__REQUIREMENT 1__
Decide whether each of these statements agrees with the text on setting the OCR agent, replying yes or no to each and quoting exactly the words that decide it: (a) Paddle OCR is the default agent when no other is specified. (b) The task works only with the Unstructured open source library. (c) The language codes are the same for every OCR agent.
__REQUIREMENT 2__
According to the text on setting the OCR agent, which two languages are combined in the PNG file used in the example?

(STUDY TEXT Opens)

Task

You want to specify the type of agent that you use when performing optical character recognition (OCR) on files, such as images and PDFs.

This task works only with the Unstructured open source library.

Approach

Set the environment variable named OCR_AGENT to one of the following supported values:

  • unstructured.partition.utils.ocr_models.tesseract_ocr.OCRAgentTesseract to use Tesseract OCR. This is the default if not otherwise specified.
  • unstructured.partition.utils.ocr_models.paddle_ocr.OCRAgentPaddle to use Paddle OCR.
  • unstructured.partition.utils.ocr_models.google_vision_ocr.OCRAgentGoogleVision to use Google Cloud Vision OCR.

Also, be sure to install the corresponding OCR agent and its dependencies, if you have not already done so:

Example code

This example uses a PNG file with an embedded combination of English and Korean text. This example uses Tesseract OCR.

Language codes will differ depending on the OCR agent you use:

Python
import json

from unstructured.partition.image import partition_image

# Source: https://github.com/Unstructured-IO/unstructured-ingest/blob/main/example-docs/img/english-and-korean.png
# Path to the local file to process, relative to this .py file.
filename = "local-ingest-png/english-and-korean.png"

elements = partition_image(
  filename=filename,
  strategy="ocr_only",
  languages=["eng", "kor"] # Language codes differ by the OCR agent used.
)

# Convert the list of returned elements into a list of dictionaries for printing or saving.
element_dicts = [element.to_dict() for element in elements]

# Print the list.
print(json.dumps(element_dicts, indent=2))

# Or, save the list locally:
#
# file = "local-ingest-output/english-and-korean.json"
#
# with open(file, "w") as file:
#     json.dump(element_dicts, file, indent=2)

(STUDY TEXT Closes)
(SUPPLIED DATA Opens)

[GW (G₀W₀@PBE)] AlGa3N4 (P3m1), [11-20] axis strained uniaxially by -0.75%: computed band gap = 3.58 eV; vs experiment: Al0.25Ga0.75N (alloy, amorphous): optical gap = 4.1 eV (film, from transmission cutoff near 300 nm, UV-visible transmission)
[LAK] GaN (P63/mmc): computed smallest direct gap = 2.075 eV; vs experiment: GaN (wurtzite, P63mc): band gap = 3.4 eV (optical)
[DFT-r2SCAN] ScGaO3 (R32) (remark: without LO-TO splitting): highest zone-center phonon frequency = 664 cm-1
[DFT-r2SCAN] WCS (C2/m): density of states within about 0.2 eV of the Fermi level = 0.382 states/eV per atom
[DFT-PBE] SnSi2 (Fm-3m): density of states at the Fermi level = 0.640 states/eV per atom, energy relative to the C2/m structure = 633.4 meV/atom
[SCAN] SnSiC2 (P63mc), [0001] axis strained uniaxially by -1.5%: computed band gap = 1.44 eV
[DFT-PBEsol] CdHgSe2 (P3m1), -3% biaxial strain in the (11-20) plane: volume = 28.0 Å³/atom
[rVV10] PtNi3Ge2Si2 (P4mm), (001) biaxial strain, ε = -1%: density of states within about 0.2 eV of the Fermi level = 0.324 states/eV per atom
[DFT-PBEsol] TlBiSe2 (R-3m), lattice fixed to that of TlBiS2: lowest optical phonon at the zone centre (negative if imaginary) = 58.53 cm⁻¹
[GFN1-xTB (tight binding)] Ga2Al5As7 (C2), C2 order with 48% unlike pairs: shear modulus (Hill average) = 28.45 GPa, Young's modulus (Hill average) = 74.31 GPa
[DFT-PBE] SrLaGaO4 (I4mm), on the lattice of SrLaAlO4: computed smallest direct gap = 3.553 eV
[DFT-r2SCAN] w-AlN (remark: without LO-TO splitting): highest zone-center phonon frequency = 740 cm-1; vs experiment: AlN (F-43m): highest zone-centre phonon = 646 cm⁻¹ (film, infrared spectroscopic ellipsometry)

(SUPPLIED DATA Closes)
(SUPPLIED DATA Opens)

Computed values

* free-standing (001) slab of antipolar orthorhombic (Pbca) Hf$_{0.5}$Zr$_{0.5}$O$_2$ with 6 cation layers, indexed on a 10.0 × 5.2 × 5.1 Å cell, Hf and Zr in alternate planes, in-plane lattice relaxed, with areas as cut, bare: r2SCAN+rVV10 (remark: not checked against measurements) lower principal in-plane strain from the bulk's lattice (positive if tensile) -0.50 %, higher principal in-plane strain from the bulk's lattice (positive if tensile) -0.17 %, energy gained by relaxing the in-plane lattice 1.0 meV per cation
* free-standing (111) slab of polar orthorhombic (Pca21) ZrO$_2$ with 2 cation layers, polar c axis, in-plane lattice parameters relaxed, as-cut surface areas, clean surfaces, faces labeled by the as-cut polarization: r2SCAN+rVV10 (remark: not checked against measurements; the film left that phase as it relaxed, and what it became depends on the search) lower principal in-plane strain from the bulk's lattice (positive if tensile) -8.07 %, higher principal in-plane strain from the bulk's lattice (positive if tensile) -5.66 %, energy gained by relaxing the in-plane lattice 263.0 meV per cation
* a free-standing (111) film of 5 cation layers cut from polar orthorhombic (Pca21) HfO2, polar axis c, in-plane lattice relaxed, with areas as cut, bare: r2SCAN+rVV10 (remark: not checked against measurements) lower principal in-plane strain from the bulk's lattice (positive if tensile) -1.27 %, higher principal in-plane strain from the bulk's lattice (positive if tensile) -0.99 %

(SUPPLIED DATA Closes)
(SUPPLIED DATA Opens)

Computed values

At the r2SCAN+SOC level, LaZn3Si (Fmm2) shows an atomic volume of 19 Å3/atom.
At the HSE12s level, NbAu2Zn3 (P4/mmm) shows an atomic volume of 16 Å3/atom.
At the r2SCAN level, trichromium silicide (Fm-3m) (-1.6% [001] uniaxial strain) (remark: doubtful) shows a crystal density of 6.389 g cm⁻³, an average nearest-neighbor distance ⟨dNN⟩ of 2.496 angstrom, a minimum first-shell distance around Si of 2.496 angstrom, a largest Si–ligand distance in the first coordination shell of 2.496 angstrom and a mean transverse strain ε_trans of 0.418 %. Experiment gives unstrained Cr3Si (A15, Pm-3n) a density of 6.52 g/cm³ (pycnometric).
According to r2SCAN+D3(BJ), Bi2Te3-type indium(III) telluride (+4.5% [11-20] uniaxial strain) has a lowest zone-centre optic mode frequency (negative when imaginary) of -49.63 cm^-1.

(SUPPLIED DATA Closes)

__ANSWER SPACE 1__
(a) No: "to use Tesseract OCR. This is the default if not otherwise specified."
(b) Yes: "This task works only with the Unstructured open source library."
(c) No: "Language codes will differ depending on the OCR agent you use"

__ANSWER SPACE 2__
English and Korean.